A still greater degree of multi-vocality is invited within the project. Discrete aspects of the project operate with relative autonomy; separate teams with different research agendas are invited to excavate, and diversity of participation and inerpretation is emphasised. Mid-season in 1996 at least ten nationalities were present at the site. A storytelling session held in the middle of the season underscored the commitment to multiple interpretations of Çatalhöyük.
Conservation, public presentation of a site and the availability of data often comes years after an excavation is completed, but at Çatalhöyük these features are moved up in time to proceed in step with excavation. A local journalist spent a week on site obtaining a close up view of its progress and contributed to putting knowledge of Çatalhöyük upfront for the public at an early stage in the history of the excavation. The "Friends of Çatalhöyük" actively promote public interest in and knowledge of the site.
In short then, the project is characterised by a range of features implemented to promote open, non-authoritarian and multi-vocal interpretations, wide interaction, and a high degree of reflexivity, and designed optimally to create a setting for a recursive relationship between data and theory enabling innovative thinking while shifting ownership of knowledge of Çatalhöyük out of the hands of the archaeologists currently at work on the Project. Investigation of how these features worked in practice in the 1996 season revealed however, a series of faultlines, indicating that they were not implemented without some form of slumping, and even minor earthquakes.
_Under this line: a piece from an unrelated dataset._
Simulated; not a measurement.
{"material": "amorphous Zr₀.₆Hf₀.₄O₂ on 4H-SiC", "family": "amorphous insulators on GaN and silicon carbide", "design": {"channel": "4H-SiC", "host": "Zr", "guest": "Hf", "share": 0.4, "nitrogen": 0}, "what": "one periodic stack of amorphous Zr₀.₆Hf₀.₄O₂ and 4H-SiC(0001), with two interfaces", "formula": "Hf12Zr18C120H24O72Si120", "method": "Quenched from the melt with the learned potential PET-MAD, and partly relaxed in r²SCAN with the channel's inner planes held. The barriers use this stack's line-up, HSE06 edges for the channel, and dielectric-dependent PBE0 edges for the vibrating glass. The channel is two mirrored halves, whose backs are capped with hydrogen and face each other across a gap.", "check_against_measurements": {"summary": "Barriers for holes were compared with 18 photoemission values from three groups, mostly of simple oxides on GaN. A change of insulator within one group's values was 0.63 eV off, against 1.03 eV for predicting no change, but among the metal oxides alone it was hardly better than predicting no change. Barriers for electrons failed the same check (1.6 eV off, no better than no change), and oxynitrides, the interface's own dipole and the other properties are unchecked.", "properties": {"barrier for holes": {"bar": "missed, with an error in a change of 0.63 eV, where 0.5 was allowed and predicting no change gives 1.03", "least_change_taken_as_resolved": "0.65 eV"}}, "failed": {"barrier for electrons": "an error in a change of 1.63 eV, against a bar of 0.50 and 1.60 for predicting no change"}}, "known_limit": "Against 12 measured cases on GaN and SiC, ten of this method's conduction edges were within about 0.8 eV, as often high as low. MgO's was about 3 eV too low, and that of an oxide of Al and Ti 1.5 eV too high. So a change in the barrier for electrons between insulators was no better than predicting none.", "caveats": ["By our own rule, a cell is partly crystallised if its cations' strongest Bragg peak is over half a perfect crystal's. Glassy ones have 0.15 to 0.4 of it, and some lie between.", "The hybrid's gaps of these glasses can miss those of real films by about 2 eV either way. Silica's is 9.9 eV against a measured 8.9 (Afanas'ev and Stesmans, 2000), and MgO's barriers on GaN are 2.3 eV for holes and 0.1 for electrons, against a measured 1.2 and 2.8 (Supardan and colleagues, 2019)."], "quench_ps": 13.8, "partly_crystallised": false, "strongest_bragg_peak_of_the_cations": 0.313, "barriers_ev": {"electrons": 0.422, "holes": 2.073}, "r2scan_gap_at_one_k_point_ev": 2.768, "largest_force_left_ev_angstrom": 0.199, "structure_from_learned_potential": {"lattice_angstrom": [[9.228, 5.328, 0.0], [-9.228, 5.328, 0.0], [0.0, 0.0, 44.025]], "sites_fractional": [["Si", 0.0002, 0.5018, 0.6211], ["Si", 0.1667, 0.8351, 0.6221], ["Si", 0.9992, 0.0022, 0.623], ["Si", 0.1686, 0.3357, 0.6231], ["Si", 0.3343, 0.6695, 0.6226], ["Si", 0.3312, 0.1638, 0.6239], ["Si", 0.4992, 0.5013, 0.6235], ["Si", 0.6661, 0.8357, 0.6244], ["Si", 0.5006, 0.0017, 0.6212], ["Si", 0.668, 0.3341, 0.6229], ["Si", 0.8323, 0.6687, 0.6225], ["Si", 0.8352, 0.1717, 0.6229], ["C", 0.1675, 0.6686, 0.6081], ["C", 0.3331, 0.0006, 0.6079], ["C", 0.1666, 0.1679, 0.6089], ["C", 0.333, 0.5019, 0.6087], ["C", 0.5008, 0.8339, 0.6083], ["C", 0.4991, 0.3329, 0.6098], ["C", 0.6655, 0.6688, 0.6089], ["C", 0.8327, 0.0024, 0.6092], ["C", 0.6684, 0.1687, 0.6081], ["C", 0.8332, 0.5021, 0.6081], ["C", 1.0, 0.8362, 0.6085], ["C", 0.002, 0.3354, 0.6081], ["Si", 0.167, 0.6671, 0.5652], ["Si", 0.3331, 0.0003, 0.5652], ["Si", 0.1666, 0.1668, 0.5657], ["Si", 0.3332, 0.5003, 0.5656], ["Si", 0.5003, 0.833, 0.5655], ["Si", 0.4997, 0.3331, 0.5661], ["Si", 0.6662, 0.6671, 0.5658], ["Si", 0.8329, 0.0002, 0.5658], ["Si", 0.6672, 0.1671, 0.5653], ["Si", 0.833, 0.5003, 0.5653], ["Si", 1.0, 0.8341, 0.5655], ["Si", 0.0004, 0.3334, 0.5652], ["C", 0.1667, 0.5, 0.5511], ["C", 0.3333, 0.8333, 0.5511], ["C", 0.1667, 1.0, 0.5511], ["C", 0.3333, 0.3333, 0.5511], ["C", 0.5, 0.6667, 0.5511], ["C", 0.5, 0.1667, 0.5511], ["C", 0.6667, 0.5, 0.5511], ["C", 0.8333, 0.8333, 0.5511], ["C", 0.6667, 1.0, 0.5511], ["C", 0.8333, 0.3333, 0.5511], ["C", 0.0, 0.6667, 0.5511], ["C", 0.0, 0.1667, 0.5511], ["Si", 0.1667, 0.5, 0.5081], ["Si", 0.3333, 0.8333, 0.5081], ["Si", 0.1667, 1.0, 0.5081], ["Si", 0.3333, 0.3333, 0.5081], ["Si", 0.5, 0.6667, 0.5081], ["Si", 0.5, 0.1667, 0.5081], ["Si", 0.6667, 0.5, 0.5081], ["Si", 0.8333, 0.8333, 0.5081], ["Si", 0.6667, 1.0, 0.5081], ["Si", 0.8333, 0.3333, 0.5081], ["Si", 0.0, 0.6667, 0.5081], ["Si", 0.0, 0.1667, 0.5081], ["C", 0.1667, 0.6667, 0.4938], ["C", 0.3333, 0.0, 0.4938], ["C", 0.1667, 0.1667, 0.4938], ["C", 0.3333, 0.5, 0.4938], ["C", 0.5, 0.8333, 0.4938], ["C", 0.5, 0.3333, 0.4938], ["C", 0.6667, 0.6667, 0.4938], ["C", 0.8333, 0.0, 0.4938], ["C", 0.6667, 0.1667, 0.4938], ["C", 0.8333, 0.5, 0.4938], ["C", 0.0, 0.8333, 0.4938], ["C", 0.0, 0.3333, 0.4938], ["Si", 0.1667, 0.6667, 0.4509], ["Si", 0.3333, 0.0, 0.4509], ["Si", 0.1667, 0.1667, 0.4509], ["Si", 0.3333, 0.5, 0.4509], ["Si", 0.5, 0.8333, 0.4509], ["Si", 0.5, 0.3333, 0.4509], ["Si", 0.6667, 0.6667, 0.4509], ["Si", 0.8333, 0.0, 0.4509], ["Si", 0.6667, 0.1667, 0.4509], ["Si", 0.8333, 0.5, 0.4509], ["Si", 0.0, 0.8333, 0.4509], ["Si", 0.0, 0.3333, 0.4509], ["C", 1.0, 0.5, 0.4367], ["C", 0.1667, 0.8333, 0.4367], ["C", 0.0, 0.0, 0.4367], ["C", 0.1667, 0.3333, 0.4367], ["C", 0.3333, 0.6667, 0.4367], ["C", 0.3333, 0.1667, 0.4367], ["C", 0.5, 0.5, 0.4367], ["C", 0.6667, 0.8333, 0.4367], ["C", 0.5, 1.0, 0.4367], ["C", 0.6667, 0.3333, 0.4367], ["C", 0.8333, 0.6667, 0.4367], ["C", 0.8333, 0.1667, 0.4367], ["Si", 1.0, 0.5, 0.3937], ["Si", 0.1667, 0.8333, 0.3937], ["Si", 0.0, 0.0, 0.3937], ["Si", 0.1667, 0.3333, 0.3937], ["Si", 0.3333, 0.6667, 0.3937], ["Si", 0.3333, 0.1667, 0.3937], ["Si", 0.5, 0.5, 0.3937], ["Si", 0.6667, 0.8333, 0.3937], ["Si", 0.5, 1.0, 0.3937], ["Si", 0.6667, 0.3333, 0.3937], ["Si", 0.8333, 0.6667, 0.3937], ["Si", 0.8333, 0.1667, 0.3937], ["C", 0.1667, 0.6667, 0.3794], ["C", 0.3333, 0.0, 0.3794], ["C", 0.1667, 0.1667, 0.3794], ["C", 0.3333, 0.5, 0.3794], ["C", 0.5, 0.8333, 0.3794], ["C", 0.5, 0.3333, 0.3794], ["C",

Some of the resultant faultlines are the focus of this paper; others await long-term assessment.
It is a premise of the approach adopted for this research that these features of the project, and the Project as a whole, are fundamentally shaped by the multiple contexts of Çatalhöyük. But, just as object and context on site shift in relation to each other and to the interpretive framework applied to them, so too in the post-processual methodology of Çatalhöyük are the faultlines and their contexts mutually constitutive.
The Multiple Contexts of Çatalhöyük
The primary context of the current Çatalhöyük excavation is that constituted by the previous excavation of the site by James Mellaart in the early 1960s. Mellaart's reports and his book emphasised the preservation at Çatalhöyük of what has come to be regarded as the first example of "advanced civilisation"(mellaart 196?p11), a centre of artistic achievement and elaborate ritual. From the point of view of the public, Çatalhöyük became something of a household name in the 1960s while amongst archaeologists it achieved renown not only for its art and rich symbolism, but also for its significance for the understanding of early villages, processes of urbanisation and the development of "complex societies".
Mellaart's excavation was terminated in 1965, following a series of controversies which surrounded this excavation and other of his projects. These included the so-called Dorak Affair in which Mellaart fell under suspicion of having appropriated jewellery finds from Dorak; a scandal over the illegal sale of antiquities by workmen at his Haçilar excavation, and finally a further uproar concerning illegal antiquities sales from Çatalhöyük. The current reopening of the site has demanded that due attendance be given to this legacy and to guarantees regarding the conservation of the finds.
Indeed, the location of the site in Turkey where strict regulations pertain regarding excavation permission, monitoring of excavation, storage and the removal of finds constitutes yet another of Çatalhöyük's contexts. The
Mellaart legacy is by no means confined to the perception of problems around his handling of significant finds. Perhaps more important for the current excavation is the way in which Çatalhöyük became fixed in the popular imagination and thereby set up all sorts of preconceptions, expectations and potential assumptions around the present excavation. As one participant in the project commented, "Çatalhöyük is almost of mythical significance." As such there are substantial demands of Çatalhöyük emanating from the Mother Goddess cultists, tourists, museologists and others.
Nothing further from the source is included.